### PROBLEM
Somewhere below is a line with "- AuCuI2 (P3m1): PET-OMat-S" and, later, a line with "Simulation summary"; repeat those two lines and all the lines between them, exactly as they are.

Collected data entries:
^^^^^^^^
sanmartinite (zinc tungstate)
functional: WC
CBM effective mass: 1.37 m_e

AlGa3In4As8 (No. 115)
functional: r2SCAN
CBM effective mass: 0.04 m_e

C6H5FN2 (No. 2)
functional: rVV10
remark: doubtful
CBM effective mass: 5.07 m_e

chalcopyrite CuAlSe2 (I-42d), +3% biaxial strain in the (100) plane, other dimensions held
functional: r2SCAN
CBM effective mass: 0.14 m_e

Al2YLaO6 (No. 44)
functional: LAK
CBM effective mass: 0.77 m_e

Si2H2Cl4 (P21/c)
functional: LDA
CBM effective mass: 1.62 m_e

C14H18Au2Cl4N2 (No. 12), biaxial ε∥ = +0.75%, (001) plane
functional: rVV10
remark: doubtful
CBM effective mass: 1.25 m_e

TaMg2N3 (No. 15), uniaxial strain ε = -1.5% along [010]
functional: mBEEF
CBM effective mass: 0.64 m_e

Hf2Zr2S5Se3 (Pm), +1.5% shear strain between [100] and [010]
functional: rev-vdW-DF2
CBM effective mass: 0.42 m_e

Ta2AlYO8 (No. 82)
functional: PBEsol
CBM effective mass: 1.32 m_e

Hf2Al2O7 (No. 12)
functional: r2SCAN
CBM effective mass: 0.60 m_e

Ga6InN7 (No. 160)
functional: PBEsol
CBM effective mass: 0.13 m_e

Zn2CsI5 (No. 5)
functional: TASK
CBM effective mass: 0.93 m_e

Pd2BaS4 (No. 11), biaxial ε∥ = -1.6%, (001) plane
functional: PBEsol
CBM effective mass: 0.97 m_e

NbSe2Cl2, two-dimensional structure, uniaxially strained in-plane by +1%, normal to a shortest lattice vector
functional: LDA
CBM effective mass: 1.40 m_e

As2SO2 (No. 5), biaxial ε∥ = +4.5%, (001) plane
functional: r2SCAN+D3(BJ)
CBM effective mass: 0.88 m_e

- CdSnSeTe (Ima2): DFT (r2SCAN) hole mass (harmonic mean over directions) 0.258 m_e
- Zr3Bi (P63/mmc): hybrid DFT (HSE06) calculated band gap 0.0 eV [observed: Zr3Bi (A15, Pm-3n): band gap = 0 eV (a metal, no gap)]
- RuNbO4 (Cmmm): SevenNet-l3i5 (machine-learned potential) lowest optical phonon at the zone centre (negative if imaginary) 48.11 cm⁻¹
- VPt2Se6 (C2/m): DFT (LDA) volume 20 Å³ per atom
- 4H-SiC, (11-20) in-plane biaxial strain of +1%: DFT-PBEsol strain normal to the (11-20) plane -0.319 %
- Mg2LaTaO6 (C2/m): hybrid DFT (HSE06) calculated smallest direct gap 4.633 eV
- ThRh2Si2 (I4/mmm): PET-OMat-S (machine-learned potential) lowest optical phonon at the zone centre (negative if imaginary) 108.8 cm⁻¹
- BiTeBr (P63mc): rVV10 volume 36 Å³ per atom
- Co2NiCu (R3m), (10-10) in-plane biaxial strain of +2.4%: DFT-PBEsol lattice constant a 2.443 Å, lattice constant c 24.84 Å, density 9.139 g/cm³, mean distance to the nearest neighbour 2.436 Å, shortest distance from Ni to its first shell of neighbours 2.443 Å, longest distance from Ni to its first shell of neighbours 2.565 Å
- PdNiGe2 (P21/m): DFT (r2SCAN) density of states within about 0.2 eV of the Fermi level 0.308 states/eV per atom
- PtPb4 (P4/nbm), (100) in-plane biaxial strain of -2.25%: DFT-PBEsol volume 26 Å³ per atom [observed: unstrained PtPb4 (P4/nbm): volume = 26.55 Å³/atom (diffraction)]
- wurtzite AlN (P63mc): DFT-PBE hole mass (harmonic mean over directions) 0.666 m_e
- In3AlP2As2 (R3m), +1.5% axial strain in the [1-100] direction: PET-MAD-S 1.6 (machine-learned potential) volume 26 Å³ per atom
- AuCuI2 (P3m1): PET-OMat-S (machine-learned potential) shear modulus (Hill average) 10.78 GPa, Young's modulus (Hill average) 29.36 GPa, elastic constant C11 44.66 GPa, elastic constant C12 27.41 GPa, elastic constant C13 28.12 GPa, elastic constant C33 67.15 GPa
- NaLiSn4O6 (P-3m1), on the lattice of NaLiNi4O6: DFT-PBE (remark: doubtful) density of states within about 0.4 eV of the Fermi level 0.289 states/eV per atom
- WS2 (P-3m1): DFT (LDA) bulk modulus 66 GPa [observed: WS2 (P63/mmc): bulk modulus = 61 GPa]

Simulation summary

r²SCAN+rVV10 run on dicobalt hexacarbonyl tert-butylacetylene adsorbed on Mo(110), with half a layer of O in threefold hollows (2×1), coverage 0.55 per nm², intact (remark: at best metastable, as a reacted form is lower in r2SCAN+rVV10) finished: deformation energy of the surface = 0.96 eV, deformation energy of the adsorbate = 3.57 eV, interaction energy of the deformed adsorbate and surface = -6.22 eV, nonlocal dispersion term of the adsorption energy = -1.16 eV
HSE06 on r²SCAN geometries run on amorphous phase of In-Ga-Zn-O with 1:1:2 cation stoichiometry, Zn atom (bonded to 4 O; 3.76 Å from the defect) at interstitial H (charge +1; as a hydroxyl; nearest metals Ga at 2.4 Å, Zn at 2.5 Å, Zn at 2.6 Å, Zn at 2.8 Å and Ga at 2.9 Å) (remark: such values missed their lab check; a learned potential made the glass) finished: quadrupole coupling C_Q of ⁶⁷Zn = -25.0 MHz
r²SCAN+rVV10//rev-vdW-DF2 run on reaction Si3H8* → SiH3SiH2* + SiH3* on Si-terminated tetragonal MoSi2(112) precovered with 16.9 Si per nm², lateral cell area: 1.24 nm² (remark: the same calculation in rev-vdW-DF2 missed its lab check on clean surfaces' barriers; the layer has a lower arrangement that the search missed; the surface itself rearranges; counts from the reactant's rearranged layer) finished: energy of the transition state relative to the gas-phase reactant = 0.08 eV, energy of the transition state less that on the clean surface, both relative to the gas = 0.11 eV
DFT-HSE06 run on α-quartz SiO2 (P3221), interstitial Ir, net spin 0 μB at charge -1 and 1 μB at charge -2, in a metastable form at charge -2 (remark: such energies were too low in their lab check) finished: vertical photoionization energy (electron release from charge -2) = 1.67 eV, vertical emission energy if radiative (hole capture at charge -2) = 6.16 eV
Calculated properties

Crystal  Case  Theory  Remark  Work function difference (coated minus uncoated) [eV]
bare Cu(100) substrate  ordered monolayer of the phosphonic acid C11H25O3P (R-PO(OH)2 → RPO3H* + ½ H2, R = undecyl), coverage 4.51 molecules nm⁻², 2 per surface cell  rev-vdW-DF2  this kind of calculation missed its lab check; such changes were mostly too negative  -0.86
^^^^^^^^
### TASK RESULT
- AuCuI2 (P3m1): PET-OMat-S (machine-learned potential) shear modulus (Hill average) 10.78 GPa, Young's modulus (Hill average) 29.36 GPa, elastic constant C11 44.66 GPa, elastic constant C12 27.41 GPa, elastic constant C13 28.12 GPa, elastic constant C33 67.15 GPa
- NaLiSn4O6 (P-3m1), on the lattice of NaLiNi4O6: DFT-PBE (remark: doubtful) density of states within about 0.4 eV of the Fermi level 0.289 states/eV per atom
- WS2 (P-3m1): DFT (LDA) bulk modulus 66 GPa [observed: WS2 (P63/mmc): bulk modulus = 61 GPa]

Simulation summary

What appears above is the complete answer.